2.2. Loss Regularization-Based Solutions
The knowledge from the source task to the target task can be distilled via loss regularization in the training phase of the tasks. In
[7], the authors proposed a solution called LwF (Learning without Forgetting), in which training is carried out on new task data while preserving the original capabilities. This overcomes the disadvantage of growing the number of new tasks with the increase in data that needs to be stored and retrained. The LwF method changes the network architecture and combines the sharing parameters of the trained model with the new model in the optimization function. However, the old model is frozen to retain the old knowledge and to optimize the extended network parameter. The LwF method outperforms the current standard practice of fine-tuning if only care about the performance of the new task. In addition, it highly depends on the relevance between the new tasks and the old tasks, and the training time increases linearly with the number of the learned tasks.

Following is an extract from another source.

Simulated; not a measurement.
{"formula": "C10H8F2O2", "space_group": "P1", "property": "band gap", "method": {"name": "HSE06, without phonons or spin–orbit coupling, but for the values that name the coupling", "program": "dft", "known_error": "In our tests on crystals of molecules or rare-gas atoms, HSE06's gap was 2 to 4.6 eV narrower than our G₀W₀'s and 3.8 narrower than one measured band gap, though 0.3 above one edge of absorption."}, "notes": ["HSE06's band edges were sought on its k-mesh, at points where the ground state's bands lie at or near their edges, and where its own levels pointed to a narrower gap. So a place that symmetry doesn't fix is usually taken from those bands, and is only rough.", "Coordinates of k are in the reciprocal axes of the conventional cell."], "structure": {"cell": {"a": 5.335, "b": 8.358, "c": 9.806, "alpha": 71.27, "beta": 75.35, "gamma": 77.57}, "sites": [["C", "1a", 0, 0, 0], ["C", "1a", 0.0008, 0.6644, 0.1759], ["C", "1a", 0.1518, 0.7718, 0.1897], ["C", "1a", 0.1569, 0.9393, 0.1042], ["C", "1a", 0.3975, 0.1997, 0.498], ["C", "1a", 0.4026, 0.7774, 0.7602], ["C", "1a", 0.386, 0.6034, 0.626], ["C", "1a", 0.4413, 0.0309, 0.5808], ["C", "1a", 0.5617, 0.311, 0.9899], ["C", "1a", 0.5974, 0.2746, 0.3911], ["C", "1a", 0.6796, 0.7612, 0.6628], ["C", "1a", 0.6884, 0.9358, 0.557], ["C", "1a", 0.676, 0.6185, 0.5946], ["C", "1a", 0.7402, 0.1535, 0.8226], ["C", "1a", 0.8528, 0.3209, 0.9527], ["C", "1a", 0.84, 0.1751, 0.3714], ["C", "1a", 0.8412, 0.8976, 0.9848], ["C", "1a", 0.8436, 0.7303, 0.0717], ["C", "1a", 0.8921, 0.0061, 0.4513], ["C", "1a", 0.965, 0.1703, 0.8881], ["H", "1a", 0.0064, 0.5333, 0.2433], ["H", "1a", 0.0868, 0.9356, 0.4319], ["H", "1a", 0.1453, 0.1917, 0.8073], ["H", "1a", 0.2812, 0.0172, 0.118], ["H", "1a", 0.2879, 0.6919, 0.5395], ["H", "1a", 0.3469, 0.4747, 0.6446], ["H", "1a", 0.3907, 0.777, 0.8727], ["H", "1a", 0.4345, 0.4317, 0.9908], ["H", "1a", 0.5082, 0.2155, 0.0952], ["H", "1a", 0.5627, 0.4066, 0.3268], ["H", "1a", 0.7613, 0.6504, 0.4774], ["H", "1a", 0.7849, 0.499, 0.6494], ["H", "1a", 0.7715, 0.1822, 0.7036], ["H", "1a", 0.8325, 0.7278, 0.7271], ["H", "1a", 0.896, 0.4407, 0.8707], ["H", "1a", 0.9325, 0.3101, 0.0475], ["O", "1a", 0.2637, 0.9455, 0.6892], ["O", "1a", 0.2784, 0.648, 0.7618], ["O", "1a", 0.5181, 0.2594, 0.8714], ["O", "1a", 0.6979, 0.9749, 0.879], ["F", "1a", 0.0394, 0.2478, 0.2703], ["F", "1a", 0.1603, 0.2945, 0.5219], ["F", "1a", 0.3038, 0.7077, 0.2927], ["F", "1a", 0.6927, 0.6304, 0.0551]], "relaxed_in": "r²SCAN+rVV10", "starting_structure": "a measured one from the Crystallography Open Database"}, "values": {"band_gap_eV": 4.61, "gap_type": "indirect", "valence_top_at": "zone-boundary point k = (0, 0.5, 0.5)", "conduction_bottom_at": "zone-boundary point k = (0.5, 0.5, 0.5)", "least_direct_gap_eV": 4.74, "least_direct_gap_at": "near k = (0.45, 0.53, 0.62)", "band_gap_with_spin_orbit_eV": 4.61}, "ground_state": {"method": "r²SCAN+rVV10", "program": "dft", "energy_above_hull_meV_per_atom": 288, "band_gap_eV": 3.74, "magnetic_order": "none"}, "notes_on_the_results": {"notes": ["Spin–orbit coupling doesn't change the gap in r²SCAN on this structure, and so is taken not to change HSE06's.", "The remaining notes are on the crystal's structure and ground state.", "Its volume ends 8% smaller than in the measured structure from which it began. The calculation leaves out thermal and zero-point expansion."]}, "run_times": {"this_property": ["HSE06 single point with band energies (44 atoms, 18 k-points, bands at 7 k-points): 23 s on 16 vCPUs (AMD EPYC).", "r²SCAN single point, 2 runs (44 atoms): 6 s (30 k-points) and 25 s (105 k-points) on 16 vCPUs.", "r²SCAN single point with band energies, 3 runs (44 atoms, 30 k-points): from 6 s (bands at 15 k-points) to 22 s (bands at 114 k-points) on 16 vCPUs, summing to 42 s.", "r²SCAN+SOC single point with band energies (44 atoms, 30 k-points, with a search for the band edges over many further k-points): 63 s on 16 vCPUs (AMD EPYC).", "Together these used 42 vCPU-minutes.", "Of these, the runs added for a study of the band edges with spin–orbit coupling (methods run: r²SCAN, r²SCAN+SOC) used 36 vCPU-minutes.", "A calculation may also rest on runs that weren't added for it."]}}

The later proposed solutions for LwF showed more efficient improvements. In
[30], the authors proposed two algorithms: Dark Experience Replay (DER) and DER++. DER looks for parameters that fit the current task well while approximating the behavior observed in the previous tasks. In order to retain knowledge of the previous tasks, the objective function implemented in DER is minimized by an optimization trajectory. DER++ feeds an additional term on buffer data points to the objective of DER to promote higher conditional likelihood to their ground truth labels with a minimal memory overhead. The work in
[49][43] learns representations using the contrastive learning objective and reserves learned representations using a self-supervised distillation step. The experiments show that the proposed scheme performs better than baselines in various learning configurations. More efficient solutions for continual learning were recently published
[25,38][25][44]. The work in
[25] used all of the training data’s attributes when learning each task. This helps lessen the feature bias brought on by cross entropy, which only learns features that are discriminative for the task at hand but may not be discriminative for another. The network parameters that were previously learned must be adjusted in order to learn a new task well. The promising technique in
[38][44] named AOP (Adaptive Orthogonal Projection) only changes the network parameters in the direction that is orthogonal to the subspace bounded by all of the prior task inputs. As a result, there is no requirement to memorize the input data for each task, and the knowledge about the prior tasks is incrementally updated. According to empirical analysis, these methods significantly outperformed most recent continual learning baselines.